As I reflected on these examples, I realized that I had slipped into judgmentalism based on my own biases. So I tried arguing the other side:

  • Dog treats – Hey, it’s just a treat. Don’t I treat myself with ice-cream, candy bars, etc. Just be mindful that it’s a choice. Buying stuff won’t bring lasting happiness, love, and satisfaction. Those are inside jobs.
  • Toothpaste – Should I fault companies for trying to sell more of their product? After all, I have free will and don’t have to use that much.
  • Fake news – I can educate myself about news sources. I don’t have to be a blind consumer. Even if I like my news source I should be aware of how it leans so I’m not gullible to propaganda.  See Strategy #2 below for resources.

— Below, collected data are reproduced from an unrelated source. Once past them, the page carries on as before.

| crystal | symmetry | case | method | remark | result |
|---|---|---|---|---|---|
| CaTa2O6 | Pbam | - | ML-r2SCAN meta-GGA | - | electronic permittivity 4.47 |
| Ti4N5 | P-1 | - | ML-r2SCAN meta-GGA | - | energy of formation -1.73 eV/atom |
| amorphous Al48As31B21 oxynitride with 5% N | - | - | ML-r2SCAN+rVV10 | a learned potential made the glass | density 3.34 g/cm³ |
| C16H12F2O5Mn | C2/c | - | ML-r2SCAN+rVV10 | - | hole mass 28.0 m_e |
| Y8Cu4Sn8SO | Pm | (010) face | ML-r2SCAN+rVV10 | - | surface energy 1.24 J/m2 |
| Ba3Nb2O8 | C2/m | - | ML-r2SCAN meta-GGA | - | bulk modulus 68 GPa |
| I-42d AgGaTe2(101) on P-4m2 AlGaAs2(100) [zincblende (110)], fit 3 | - | - | ML-r2SCAN+rVV10 | this method failed a lab check | work of separation 0.59 J/m² |
| ML h-BN on a Ru(11-20) electrode | - | - | ML-r2SCAN+rVV10 with HSE06 band edges | this method failed a lab check | electron barrier 2.25 eV |
| LaGe2 | I41/amd | (105) face | ML-r2SCAN meta-GGA | - | adsorption energy of S by r2SCAN -1.69 eV |
| MnAl2F6 | C2/c | - | ML-r2SCAN+U | without LO-TO splitting | top optical phonon 713 cm-1 |
| R-3 CaPtF6(01-12) grown on I-42d CuGaSe2(103) | - | - | ML-r2SCAN+rVV10 with HSE06 band edges | - | valence offset (film less substrate) -3.43 eV |
| MgPdRu2 | Fm-3m | - | ML-r2SCAN meta-GGA | - | plasma frequency 5.51 eV |
| GeSeS3 | Pbcm | S_i | ML-HSE06 hybrid DFT | further charges may be stable | transition level above valence band (+1/0) 0.28 eV |
| Mo3W | Immm | (101) face | ML-r2SCAN meta-GGA | - | work function 3.90 eV |
| Ta8Ag | I4/mmm | (114) face | ML-r2SCAN meta-GGA | - | adsorption energy of NH3 by r2SCAN -1.17 eV |
| Pd8ZnAg2 | C2/m | (51-1) face | ML-RPBE | - | adsorption energy of H by RPBE -0.44 eV |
Formula, Symmetry, Case, Functional, Remark, Result
"interface of In0.625Al0.25Ga0.125P with AlGaAs (Al content 25%), pseudomorphic on Si(001)", -, -, ML-HSE06 + SOC, this method failed a lab check, hole barrier from the first layer into the second -0.4 eV
"interface of SiGe (Ge content 65.625%) with SiGe (Ge content 25%), pseudomorphic on Si0.21875Ge0.78125(110)", -, -, ML-HSE06 + SOC, this method failed a lab check, electron barrier from the first layer into the second -0.3 eV
Ta4AlC3, P63/mmc, (10-10) surface, ML-r2SCAN meta-GGA, -, adsorption energy of H by r2SCAN -0.5 eV
Ru(In) alloy at 600 K, -, -, ML-r2SCAN meta-GGA, -, free energy of segregation to grain boundaries -0.7 eV
"melt-quenched amorphous S-Ge-Si (34 at.% Ge and 28 at.% Si, balance S)", -, -, ML-r²SCAN+rVV10, a learned potential made the glass, Young's modulus 48 GPa
Sr6AgSb2, P-62m, "Sr vacancy hopping, path: the easiest", ML-r²SCAN+rVV10 on a learned potential's paths, -, migration barrier 0.5 eV
PdSc6S4, Cmcm, -, ML-HSE06 hybrid DFT, -, estimated band gap 0.0 eV
melt-quenched amorphous Ti9H (density 2.192 g/cm³), -, -, ML-r²SCAN+rVV10, a learned potential made the glass, Young's modulus 96 GPa
Mg2TeF2, I4/mmm, (101) surface, ML-r2SCAN meta-GGA, -, surface energy 0.5 J/m2
ErAl3, P63/mmc, -, ML-r2SCAN meta-GGA, -, phonon-limited resistivity at 300 K 14 μΩ cm
NiPtCl6, P-31c, -, ML-HSE06 hybrid DFT, -, estimated band gap 3.2 eV
LiTaTeO6, P-31c, (10-12) surface, ML-r2SCAN meta-GGA, -, surface energy 0.8 J/m2
Hf4InAsN2, P-6m2, -, ML-r2SCAN meta-GGA, -, formation energy -1.3 eV/atom
BaAgYSe3, P21/m, "vacant Ag site (VAg), at the defect's most favorable μ limit", ML-r²SCAN+rVV10 with HSE06 band edges, further charges may be stable, formation energy with Fermi level in mid gap 0.2 eV
ZrRu on CdS(0001), -, -, ML-r2SCAN meta-GGA, -, interface energy -0.1 J/m²
Ti11V2As3C6, P4mm, -, ML-r2SCAN meta-GGA, -, shear modulus 119 GPa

{"compound": "Bi(0001) on TaN-ended Ta2N(−12−11) (ε-Fe2N type)", "method": "ML-r2SCAN+rVV10", "remark": "this method failed a lab check", "Young's contact angle [deg]": 0}
{"compound": "CoPdPt2O6", "space_group": "Cmmm", "method": "ML-r2SCAN+U", "C13 [GPa]": 129}
{"compound": "InRhNbSc", "space_group": "No. 216", "method": "ML-DFT-r2SCAN", "E_form (SOC) [eV atom⁻¹]": -0.44}
{"compound": "Os3Zn3Pa3O17", "space_group": "No. 166", "method": "ML-DFT-r2SCAN", "characteristic Debye temperature Θ [K]": 423}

Within ML-r2SCAN+rVV10, amorphous Mo67Ca14Zr12Mg7 oxide (remark: a learned potential made the glass) is found to have a formation energy E_f of -2.61 eV per atom.
Within ML-r²SCAN, a-Ta₀.₅₆Co₀.₂₈Hf₀.₁₆ (remark: a learned potential made the glass) is found to have a formation energy E_f of 0.03 eV per atom.
non-crystalline C-H-Si (25 at.% H and 24 at.% Si, balance C, density 2.333 g/cm³) was studied in ML-r2SCAN+rVV10 (remark: a learned potential made the glass), where its formation energy E_f equals 0.24 eV per atom.
Within ML-r2SCAN+rVV10, amorphous Sb11Se50Ga39 (remark: a learned potential made the glass) is found to have a formation energy E_f of -0.50 eV per atom.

ML estimates for known or invented materials (not simulated directly)

compound	space group	method	spin-orbit-corrected formation energy per atom [eV atom⁻¹]
Au4Cu2Mg2SrO	P4/mmm	ML-DFT-r2SCAN	-0.7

1. Take all hype with a grain of salt.
Train yourself to be Ad-Resistant. Question all ads.
2. Check it out with a reliable, neutral source.
See All Sides for a chart of how various news sources lean. For youth, visit Democracy and Me for good basic civics lessons
3. Time is usually your friend. Wait to see if the urge passes.
4. Assess purchases against the Need/Want principle. Treats are OK in moderation
5. Fast from one form of media ads for a week (TV, radio, FB, Instagram, magazines…)
6. OR for the hard core Ad Averse, consider big questions like –

• How would a homeless person view this purchase?
• Would I still buy this if I knew I was going to die tomorrow or next month?
• Can I use the money for something better or donate it to person in need?